[TEXT EXCERPT]

Thanks for getting this thread started, Frederik. I hope the discussion of
"anti-psychologism" (due to start next week, led by Jeff Kasser) will help
to resolve some of the past debates we've had on the biosemiotics list about
the relationship between logic and psychology.

 

One comment I'd like to add to your introduction here: several members of
this list have incorporated the terms icon, index and symbol, used in a more
or less Peircean way, into their biophysical evolutionary and origin-of-life
theories. But they have had little or no use for Peirce's other two sign
trichotomies, and often use that first trichotomy in an exclusive sense, as
if a given sign had to fit into one (and only one) of those types. I think
your book will change all that, showing as it does a dicisign - that is, a
sign complete enough to be true - must involve both iconic and indexical
components, but does not have to be symbolic. But a really basic
introduction to the other basic sign types might be useful at this stage,
for those who aren't familiar with them.

[TASK DESCRIPTION] List every type of sign that is named in the text on Peirce's signs above.

[LISTED ENTRIES]
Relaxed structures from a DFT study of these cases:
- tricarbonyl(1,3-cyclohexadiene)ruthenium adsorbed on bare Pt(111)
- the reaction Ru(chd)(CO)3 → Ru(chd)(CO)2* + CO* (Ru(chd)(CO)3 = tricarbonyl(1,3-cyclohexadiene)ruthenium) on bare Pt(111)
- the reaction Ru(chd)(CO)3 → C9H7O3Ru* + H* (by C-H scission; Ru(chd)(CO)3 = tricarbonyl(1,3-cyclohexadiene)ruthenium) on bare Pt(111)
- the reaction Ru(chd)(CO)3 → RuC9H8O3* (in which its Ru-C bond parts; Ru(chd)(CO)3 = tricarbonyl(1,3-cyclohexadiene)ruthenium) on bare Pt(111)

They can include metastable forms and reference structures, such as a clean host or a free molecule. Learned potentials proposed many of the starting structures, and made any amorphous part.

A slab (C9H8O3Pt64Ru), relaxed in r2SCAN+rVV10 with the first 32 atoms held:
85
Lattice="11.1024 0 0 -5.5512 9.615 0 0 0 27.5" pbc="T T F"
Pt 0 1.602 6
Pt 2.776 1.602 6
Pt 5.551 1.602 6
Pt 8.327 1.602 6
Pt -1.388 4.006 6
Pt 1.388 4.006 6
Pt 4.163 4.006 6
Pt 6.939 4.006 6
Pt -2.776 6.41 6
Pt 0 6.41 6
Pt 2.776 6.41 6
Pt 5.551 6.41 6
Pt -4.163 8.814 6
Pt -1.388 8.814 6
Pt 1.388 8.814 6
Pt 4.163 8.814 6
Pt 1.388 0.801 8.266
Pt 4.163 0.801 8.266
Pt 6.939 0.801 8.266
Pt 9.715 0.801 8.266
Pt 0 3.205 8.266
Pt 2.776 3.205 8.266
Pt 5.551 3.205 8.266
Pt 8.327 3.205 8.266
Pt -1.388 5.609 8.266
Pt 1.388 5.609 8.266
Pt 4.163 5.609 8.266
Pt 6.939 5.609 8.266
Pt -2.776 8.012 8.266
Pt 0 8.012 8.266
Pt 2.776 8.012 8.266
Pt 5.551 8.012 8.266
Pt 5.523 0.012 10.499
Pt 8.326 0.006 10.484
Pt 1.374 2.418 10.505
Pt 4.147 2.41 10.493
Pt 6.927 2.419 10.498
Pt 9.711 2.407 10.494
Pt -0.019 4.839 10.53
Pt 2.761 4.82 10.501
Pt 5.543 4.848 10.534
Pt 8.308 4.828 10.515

[EXERCISE ANSWER] Icon, index, symbol and dicisign.